Łukasz Stokłosa’s studio

Małopolski Instytut Kultury w Krakowie Łukasz Stokłosa interviewed by Martyna Nowicka M N: One of (...)

Łukasz Stokłosa interviewed by Martyna Nowicka

M N: One of the reasons I wanted to talk to you about your work in the studio is the fact that of all the artists I know, you combine your private life with your artistic work most radically. Am I right that, in your case, you combine home and your studio out of choice and not necessity?

Ł.S.: Definitely. I like to have my studio close at hand and I find working anywhere else difficult to imagine. I bet that if I worked away from home, I would quickly make my studio into a home.

M.N.: Do you work so much?

Ł.S.: First of all – I’d say irregularly. To paint, I need a concept and the mood. There are some weeks when I’m ready to work most days, but it also happens that no new painting comes in a fortnight. I could also say that this irregularity concerns the time of the day, but that’s not true as I mostly work at night, more or less from 10pm to 6am. Sometimes of course I just paint, but recently I’ve worked more on large compositions, and part of my work is sitting in front of a painting for an hour or two, considering what to do with the composition. I find it most comfortable to work like that from home, and I cannot imagine going somewhere to sit and look – although obviously I know that there are artists who work like this. Although recently I began to ask myself whether I actually live in the studio or work at home?

M.N.: And what answer did you give yourself?

Ł.S.: It looks like I live in a studio, with painting having taken over control long ago.

M.N.: You paint in your bedroom.

Ł.S.: And this room, the quasi-studio is also the living room. Everything is multifunctional here.

M.N.: Don’t you have that feeling that painting is consuming you and takes up too much space? At 6am, don’t you dream about closing a door behind you, having breakfast, and not looking at the paintings anymore?
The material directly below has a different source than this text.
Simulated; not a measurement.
{"formula": "CrOCl", "space_group": "Pmmn", "property": "the elastic constants, and the bulk, shear and Young's moduli", "method": {"name": "small strains, starting from the crystal as relaxed in LAK", "program": "VASP 6.6.1", "run_in": "LAK", "as_run": ["VASP strained the relaxed crystal, in LAK."], "by_quantity": ["bulk modulus: LAK, Hill's mean"], "in_general": "The cell is strained slightly along each independent direction, its atoms are relaxed, and the elastic constants are read from the stresses, in the ground state's own method and magnetic order. The moduli are Hill's means for a dense polycrystal at 0 K. They say how a perfect crystal gives at first, and nothing of when it yields or breaks. Our DFT code, VASP or ABINIT gives the forces and stresses, and our own scripts fit the constants to them. Outside our DFT code they also relax the atoms, and they correct VASP's stress for its cutoff."}, "notes": ["VASP strained the relaxed crystal, in LAK."], "caution": "Some of these results are doubtful; see the notes after them.", "values": {"bulk_modulus_in_GPa": 62, "shear_modulus_in_GPa": 41, "Young's_modulus_in_GPa": 100}, "structure": {"origin_choice": 2, "cell": {"a": 3.23, "b": 3.892, "c": 7.755}, "sites": [["Cr", "2a", 0.25, 0.25, 0.1103], ["O", "2b", 0.25, 0.75, 0.0527], ["Cl", "2b", 0.25, 0.75, 0.6703]], "relaxed_in": "LAK", "starting_structure": "a calculated one from the Materials Project"}, "notes_on_the_results": {"notes": ["Elastic constants in GPa (atoms relaxed under strains of about 1%, x along a and y in the plane of a and b): C₁₁ = 209, C₁₂ = 42.1, C₁₃ = 28.7, C₂₂ = 240, C₂₃ = 20.0, C₃₃ = 54.3, C₄₄ = 17.3, C₅₅ = 26.5, C₆₆ = 64.9.", "A polycrystal, by Hill's mean: bulk modulus 61.9 GPa, shear modulus 40.6 GPa, Young's modulus 99.9 GPa, Poisson's ratio 0.23. The crystal is so anisotropic that the mean is only a rough guide, since Reuss's and Voigt's bounds put the bulk modulus between 47.8 and 76.1 GPa and the shear modulus between 31.9 and 49.2 GPa."]}, "run_times": {"this_calculation": ["The learned potential PET-OMat, finite-difference Hessian to precondition DFT's relaxation, 7 runs (6 atoms): 8 to 9 s each on 4 vCPUs (AMD EPYC), summing to 62 s.", "VASP, LAK relaxation in a fixed cell for the elastic constants, 7 runs (6 atoms, 180 k-points, spin-polarised): from 77 s (1 step) to 6.4 min (5 steps) on 16 vCPUs, summing to 29 min.", "Together these used 7.7 vCPU-hours."]}}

Ł.S.: No. If I’m fed up with a painting, I simply take it off the wall, lock up in here and leave it. I believe painting consumed me long ago. I don’t think about it, I don’t need a holiday from it. I don’t reflect on the presence of paintings in my space. They don’t bother me, so they are not ballast. Sometimes it bothers me that there are so many things in this space but that’s a question of my character and not of being tired with painting.

M.N.: Archiving, although invisible in your paintings, is a very important part of the creative process.

Ł.S.: I often use photographs to paint: fragments of gardens, museums, palaces. However, other than the moments when I refer to specific films, all my paintings are based on my photographs – I want the paintings to show my view, my memory. I treat it as if I were painting from sketches. You could say that in my case, the photo archive plays the role of the sketchbook.

M.N.: How do you start working on a painting?

Ł.S.: From the previous painting, actually. One melds into another, motifs coalesce, you could say I usually work in stages and continue the theme. Inspirations vary: I go places, I watch a film, read an excerpt from a book, and a chain of associations is launched. This start is then built up with successive events: I invent concepts, look for elements, and consider the composition. Only then do I start working on the canvas.

M.N.: Do you sketch first?

Ł.S.: I don’t sketch at all! I did as a student because it was required, but it’s never made any sense to me. I can do the same with the painting: I find sketching a loss of energy that I could use on preparing the final version. Coming back to the painting: I start by setting the goal and then I collect the materials. In this case (we are looking at a triptych with garden motifs), I wanted to make a garden composition and use three different interconnected formats. Then I decide on the colour range and mood. It’s technical but significant for how it’s received – whether to make it luminous or rather nocturnal. Here, the red was the motif: blood-like and full of dense light. I browse through photos of gardens in the archive and I choose – at this stage it’s still all taking place in my head.

M.N.: You’ve mentioned that photos are an important element in your work. Why do you reach for specific frames from films or your own photos?

Ł.S.: I want to have specific places in my paintings, not only for their appearance but also for their history. Every time I am interested by the thread that runs from the painting to the place and the narrative related to it. That’s why I try to make the locations and figures easy to recognise – when taken too far, interpretations sever the image presented from its sources, which is why I literally transfer elements and don’t paint my own impressions of specific places. Of course, I paint in my style, but the bushes will be where they are in the photo, the foundation comes from the concrete.

M.N.: So, reality matters?

Ł.S.: Memory. If you go to Versailles and look at the panorama of the park you will recognise the place from my paintings. I want to make references to memory, to recognisable images – after all I paint popular places.